▶ [WHAT IS BEING ASKED]:
Count, in the listing that follows, every line containing the word "manganese". Give the number by itself.

▶ [SOURCE RECORDS]:
────────────────────────────────────────

When tricarbonyl(2,3-dimethylbutadiene)ruthenium adsorbed on a full inhibitor layer of acetylacetone (enol) (bound by Hacac → C5H7O2* + ½ H2; 3.4 per nm²), less one molecule per cell, on TiN(100) (clean surface) (supercell area of 1.78 nm²) is calculated with rev-vdW-DF2//r2SCAN+rVV10 (remark: not checked against measurements; its electronic state is in doubt), the non-dissociative adsorption energy (negative if bound) is -0.39 eV.
We ran r2SCAN+rVV10//rev-vdW-DF2 on boron nitride (space group P-6m2) (remark: not checked against measurements) and found that its E$_{form}$ (from α-boron and N₂ gas) is -1.40 eV/atom.
When thermal ALD of Rh on Rh(111) from Rh(MeCp)(chd), then CH3CH(CH3)OH (doses: 10 Pa for 2 s then 100 Pa for 10 s, with 5 s purges, chd: 1,3-cyclohexadiene) is calculated with a mean-field microkinetic model on rev-vdW-DF2 (worse than guessing on published processes) (remark: this model missed its lab check; the model has no sink for the precursor's carbon, so any that stays limits growth; no growth of Rh, with solid C favoured; that may be false, as this functional puts deposition too far uphill), the net areal density of Rh atoms added per cycle at 100 °C is 0.00 atoms/nm², the net areal density of Rh atoms added per cycle at 200 °C is 0.00 atoms/nm², the net areal density of Rh atoms added per cycle at 300 °C is 0.00 atoms/nm² and the net areal density of Rh atoms added per cycle at 400 °C is 0.00 atoms/nm².
When dissociative electron ionisation of an isolated TeO(OH)$_2$ molecule giving neutral Te(OH)$_2$, O⁺ and 2 outgoing electrons is calculated with CCSD(T)//ωB97X-D3(BJ) (remark: not checked against measurements), the E$_{th}$ (thermochemical, 0 K) is 17.72 eV.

Computed values

With r2SCAN+rVV10, we obtain for a film of barium oxide (100) [Fm3̄m] on Sr₃Sn₂O₇(100) [Cmcm] a work of separation of 1.48 J/m², a shortest distance across of 2.53 Å and an interface dipole of -0.314 eV.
Simulation summary

compound, symmetry, method, remark, energy of formation [eV/atom]
cubic VMnFeZn, "F4̄3m, No. 216", PBEsol, doubtful, -0.07
trigonal ordered In₀.₅Ga₀.₅S₀.₅Te₀.₅, "P3m1, No. 156", LDA, doubtful: it includes the strain energy of another functional's geometry, -0.40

formula  space group  case  theory  formation energy [eV/atom]  measured
GaW3  P4/nmm  -  r2SCAN  0.07  -
face-centered cubic Rh  -  -  r2SCAN  0.00  -
BeZnSe2  Pmn2_1  -  r2SCAN+rVV10  -0.85  -
SrZr5SbN3  I-4m2  -  r2SCAN  -1.43  -
SiBCP  R3m  -  r2SCAN+rVV10  -0.29  -
RhLuO3  Pca2_1  -  r2SCAN  -2.27  RhLuO3 (Pnma): formation enthalpy -1180 kJ/mol (at 298 K, by a solid-electrolyte electrochemical cell)
CdBiO2Br  P4mm  -  r2SCAN+D4  -1.28  -
Pt3CuO4  Pmmm  -  r2SCAN  -0.52  -
VTa3P4  Pmm2  -  r2SCAN  -0.97  -
V8C7  P4_332  -  r2SCAN  -0.65  -
AlAu4S4  I-42m  -  r2SCAN  -0.35  -
Rh2AcGe2  I4/mmm  spin-unpolarized  r2SCAN  -0.91  -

First-principles data

* In3PS3 (Pmn21): HSE06 with spin-orbit coupling where it matters, averaged at 300 K, over all directions average effective mass of holes with the HSE06 hybrid functional 1.35 m₀
* trigonal Ti2SnO6 (P-31m): DD-r2SCANH with spin-orbit coupling computed band gap Eg 3.92 eV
Computed values

formula & symmetry & case & functional & remark & ΔE_sub [eV] \\
\hline
CaMgAg₄ & F-43m & gold substitutional on magnesium, 1 out of 4 & MS-B86bl & - & 0.01 \\
GaAl₃N₂As₂ & P3m1 & germanium substitutional on arsenic (next to 4 Al), 1 out of 8 & vdW-DF-cx & doubtful: it includes the strain energy of another functional's geometry & 1.02 \\
In3GaP3As & Amm2 & Hg substituting for Ga, 1 in 4 & r2SCAN+D3(BJ)-ATM & - & 1.76 \\
Mg2LaPd2 & I4/mmm & Ce substituting for La, 1 in 5 & MACE-MPA-0 (machine-learned potential) & - & 0.52 \\
calcium dialuminate (CaAl₄O₇) & C2/c & germanium substitutional on oxygen (site 1 of 4), 1 out of 28 & DFT (PBEsol) & - & 8.93 \\
Sc7GaN8 & C2/m & C substituting for N (site 2 of 4), 1 in 24 & hybrid DFT (HSE06) & doubtful: it includes the strain energy of another functional's geometry & 4.47 \\
LaGaGe & P3m1 & copper substitutional on gallium, 1 out of 8 & MS0 & doubtful: it includes the strain energy of another functional's geometry & 0.04 \\
fergusonite lutetium niobate & - & phosphorus substitutional on oxygen (3-fold site), 1 out of 16 & SevenNet-l3i5 (machine-learned potential) & - & 6.43 \\
L21 TiCu₂Al & - & antimony substitutional on aluminum, 1 out of 8 & DFT (r2SCAN) & doubtful: it includes the strain energy of another functional's geometry & 1.55 \\
BaIrIn2 & R3m & Ge substituting for In (site 2 of 2), 1 in 16 & PET-OMAD-S (machine-learned potential) & - & -0.21 \\
Ti₄Ni₄Ge₃Si₅ & Pm & manganese substitutional on nickel (site 1 of 4), 1 out of 8 & DFT (PBEsol) & - & 0.47 \\
BaPd₂Al₃ & Cmcm & gold substitutional on palladium, 1 out of 8 & mBEEF & doubtful: it includes the strain energy of another functional's geometry & 0.44 \\
MnRh₅Se₈ & I-4m2 & phosphorus substitutional on selenium (next to 4 Rh), 1 out of 16 & DFT (r2SCAN) & - & 0.37 \\
CdHg₃Zn₄Te₈ & Pmm2 & indium substitutional on mercury (site 2 of 2), 1 out of 6 & optB86b-vdW & doubtful: it includes the strain energy of another functional's geometry & 0.14 \\
Cu₄MnTe₄ & I-42m & rhenium substitutional on manganese, 1 out of 4 & r2SCAN+rVV10 & doubtful: it includes the strain energy of another functional's geometry & 2.37 \\
LaPtSi₂ & C2/c & gallium substitutional on silicon (3-fold site), 1 out of 16 & DFT (r2SCAN) & - & 0.15 \\
YSi3 & I4/mmm & V substituting for Y (site 2 of 2), 1 in 8 & DFT (r2SCAN) & doubtful & 2.77 \\
L12 Pt3In & Pm-3m & Ga substituting for Pt, 1 in 24 & SevenNet-l3i5 (machine-learned potential) & - & -0.57 \\
Y₂CS & R-3m & nitrogen substitutional on carbon, 1 out of 7 & MS-PBEl & doubtful: it includes the strain energy of another functional's geometry & -2.39 \\
Ba2Mg4Sn3Sb & P-4m2 & Ge substituting for Sb, 1 in 4 & PET-MAD-S 1.6 (machine-learned potential) & - & 0.58 \\
MgTiPdIn & P4mm & Ge substituting for In, 1 in 8 & r2SCAN+SOC & - & 0.04 \\
Cs₂CaI₄ & I4/mmm & selenium substitutional on iodine (2-fold site), 1 out of 20 & SevenNet-l3i5 (machine-learned potential) & - & 1.80 \\
LaAuSTe & Pbcm & As substituting for S, 1 in 8 & MACE-MPA-0+D3(BJ) (machine-learned potential) & - & 1.75 \\
B11 TiAu & P4/nmm & aluminum substitutional on titanium, 1 out of 16 & MACE-MPA-0 (machine-learned potential) & - & 0.24 \\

────────────────────────────────────────

▶ [SOLUTION FOR THIS PROBLEM]:
2